Refectory
Romanesque with later reforms.
XII century.
Location:
South gallery of the cloister.
The refectory was the dining room of the monastery, which could be accessed either from the cloister or from the kitchen. From September to Easter the monks went to the refectory only once a day, while the rest of the year they did so twice. Before sitting down, the monks had to wash their hands, and then, in order and silence, take a seat. While they ate, they listened to the readings read by the monk in charge of this function, "the reader brother" who was changed every week. The abbot, along with the main monks, was located in the presidential area, in our space is marked by a triple pointed arcade that rests on vegetal capitals that still preserve remains of polychrome.
Today this room serves as an assembly hall for the students of High School.
In front of the current entrance door there is a Baroque fountain, whose font is decorated with a shell, which would be used by the monks to wash their hands and get water. This door is not the original medieval one, since it, located in the center of the wall, was turned into a window when the level of the monastery's ground was raised.

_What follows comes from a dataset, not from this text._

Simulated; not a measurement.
{"formula": "MgRh7", "space_group": "Fm-3m", "property": "Bader charges", "method": {"name": "r²SCAN, with Bader's analysis of the density", "program": "our DFT code", "known_error": "In our tests on over 100 crystals, our DFT code's and VASP's mean charges of an element differed by 0.01 e in the median, and by about 0.3 e at most, in perchlorates, where our DFT code's match a calculation with all the electrons."}, "notes": ["Sites are numbered by element in the order of the structure's list, and are given only where an element's atoms differ by 0.05 e or more.", "A Bader charge is not an oxidation state: in a salt it's usually smaller, and in an alloy it also counts how the atoms share the space.", "Our own script averages the atoms' charges, and gives any maximum of the density on a bond between two like atoms of a non-metal or metalloid to those atoms.", "Electrons between the atoms, as in an electride, count as an atom's unless the density has a maximum there."], "values": {"mean_charges_e": {"Mg": 1.63, "Rh": -0.23}, "charges_of_unlike_sites_e": {"Rh1": -0.04, "Rh2": -0.26}, "mean_basin_volumes_Å3": {"Mg": 4.8, "Rh": 15.2}}, "structure": {"cell": {"a": 7.627}, "sites": [["Mg", "4a", 0, 0, 0], ["Rh", "4b", 0.5, 0.5, 0.5], ["Rh", "24d", 0, 0.25, 0.25]], "relaxed_in": "r²SCAN", "starting_structure": "a calculated one from the Alexandria database"}, "ground_state": {"method": "r²SCAN", "program": "our DFT code", "energy_above_hull_meV_per_atom": 0, "magnetic_order": "none"}, "run_times": {"this_property": ["Our DFT code, r²SCAN single point with Bader charges (8 atoms, 9×9×9 k-mesh): 11 s on 4 vCPUs (AMD EPYC)."]}}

From the refectory or from the poor man's parlor you could access the kitchen. It is one of the most interesting spaces in the monastery where we can still see a large fireplace. The poor man's parlor was the space that separated the cilla, which is the warehouse or pantry, and the kitchen. The poor man´s parlor was called in this way because the monks' custom of distributing, in this area of the building, food to the poor who came to the monastery, which allowed the monks to fulfill one of their vows, the vow of "charity."